The broader weekly structure continues to support the head and shoulders top we discussed last week, with current price action still behaving like a developing right shoulder.
Yesterday’s rejection came on only 84% relative volume, but that low participation is not bullish, if anything, it reflects how little conviction exists behind the rebound.
In other words, this was simply a lack of broad participation and price is now sitting around the $609 point of control, which is the most important immediate reference level.
It will be important to watch whether that holds, but at this stage the probability still favours a deeper move back toward $597, where we have already seen two strong prior reactions — first on 20 March, then again on 30 March.

Russell 2000

IWM VRVP Daily & Weekly Chart
54.93%: over 20 EMA | 33.57%: over 50 EMA | 49.13%: over 200 EMA
Small caps were the weakest of the four major indices yesterday, printing a full inverse red hammer and doing so on 109% relative volume, which is notable because it continues the recent trend of selling pressure reappearing faster in small caps than elsewhere.
Premarket already shows IWM testing the rising 200-day EMA near $243, and this level is critical.
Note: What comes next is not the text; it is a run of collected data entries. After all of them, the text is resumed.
Calculated properties

[DFT-LDA] Ti₄ZnSnN₂ (P-6m2, hexagonal), neutral Zn_Sn, supercell of 32 atoms: mean outward displacement of first-shell atoms from the defect site = -0.010 Å, largest displacement magnitude among host-lattice atoms = 0.029 Å
[r2SCAN meta-GGA] Sn4Ge7Si (P3m1), neutral Sn vacancy (site 2 of 4), 36-atom cell: mean outward displacement of first-shell atoms from the defect site = -0.556 Å, largest displacement magnitude among host-lattice atoms = 0.587 Å
[GGA-PBEsol] RuCuAl₂ (Amm2, orthorhombic), neutral V_Ru (next to 8 Al, 1 Cu and 5 Ru), supercell of 24 atoms: mean outward displacement of first-shell atoms from the defect site = -0.014 Å, largest displacement magnitude among host-lattice atoms = 0.066 Å
[GGA-PBE] Ge₇Si (Amm2, orthorhombic), neutral Ge_Si, supercell of 32 atoms: mean outward displacement of first-shell atoms from the defect site = 0.044 Å, largest displacement magnitude among host-lattice atoms = 0.046 Å
[PBE+D3(BJ)] WSTe (P-6m2, hexagonal), neutral V_Te, supercell of 24 atoms: mean outward displacement of first-shell atoms from the defect site = -0.145 Å, largest displacement magnitude among host-lattice atoms = 0.194 Å
[GGA-PBEsol] NaLiY₂O₄ (P2₁, monoclinic), neutral V_O (site 1 of 4), supercell of 32 atoms: mean outward displacement of first-shell atoms from the defect site = 0.109 Å, largest displacement magnitude among host-lattice atoms = 0.408 Å
[GGA-PBEsol] MnFeCoGa (F-43m), neutral Fe-on-Co antisite, 32-atom cell (remark: doubtful): mean outward displacement of first-shell atoms from the defect site = 0.012 Å, largest displacement magnitude among host-lattice atoms = 0.014 Å
[r2SCAN meta-GGA] A15 niobium-germanium, neutral V_Ge, supercell of 32 atoms: mean outward displacement of first-shell atoms from the defect site = 0.024 Å, largest displacement magnitude among host-lattice atoms = 0.026 Å
[GGA-PBEsol] PbHfO3 (Pbam), neutral Hf vacancy, 40-atom cell: mean outward displacement of first-shell atoms from the defect site = 0.226 Å, largest displacement magnitude among host-lattice atoms = 0.776 Å
[GGA-PBE] In₃Ga₅Sb₈ (Pm, monoclinic), neutral V_Sb (site 6 of 8), supercell of 32 atoms: mean outward displacement of first-shell atoms from the defect site = -0.047 Å, largest displacement magnitude among host-lattice atoms = 0.991 Å
[GGA-PBEsol] Mg₂ZnO₃ (Cc, monoclinic), neutral V_O (site 2 of 3), supercell of 36 atoms: mean outward displacement of first-shell atoms from the defect site = -0.056 Å, largest displacement magnitude among host-lattice atoms = 0.278 Å
[GGA-PBEsol] Ir₃Te₄Se₄ (P-1, triclinic), neutral Te_Ir (site 1 of 3), supercell of 33 atoms: mean outward displacement of first-shell atoms from the defect site = 0.315 Å, largest displacement magnitude among host-lattice atoms = 0.481 Å
[r2SCAN meta-GGA] magnesium tin nitride (MgSnN₂) (R3m, rhombohedral), neutral Mg_Sn, supercell of 28 atoms: mean outward displacement of first-shell atoms from the defect site = 0.001 Å, largest displacement magnitude among host-lattice atoms = 0.099 Å
[GGA-PBE] CaZnPI (R3m, rhombohedral), neutral V_P, supercell of 28 atoms: mean outward displacement of first-shell atoms from the defect site = -0.112 Å, largest displacement magnitude among host-lattice atoms = 0.130 Å
[GGA-PBE] Nb₆InSn (Pm-3, cubic), neutral V_In, supercell of 32 atoms: mean outward displacement of first-shell atoms from the defect site = -0.065 Å, largest displacement magnitude among host-lattice atoms = 0.066 Å
[GGA-PBE] CdZnTe2 (P3m1), neutral Zn-on-Te antisite (next to 1 Cd and 3 Zn), 36-atom cell: mean outward displacement of first-shell atoms from the defect site = 0.086 Å, largest displacement magnitude among host-lattice atoms = 0.607 Å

The reason it matters so much is because the entire right side of the developing weekly head and shoulders structure is now sitting directly on this support.
Beneath that, the real line is the 50-week EMA at $238, which held on Monday.
If that level breaks decisively, the structure changes materially and at that point, small caps would no longer be in a volatile correction as they would begin transitioning into a much deeper primary downtrend, with the risk of a far broader bear market phase becoming much harder to dismiss.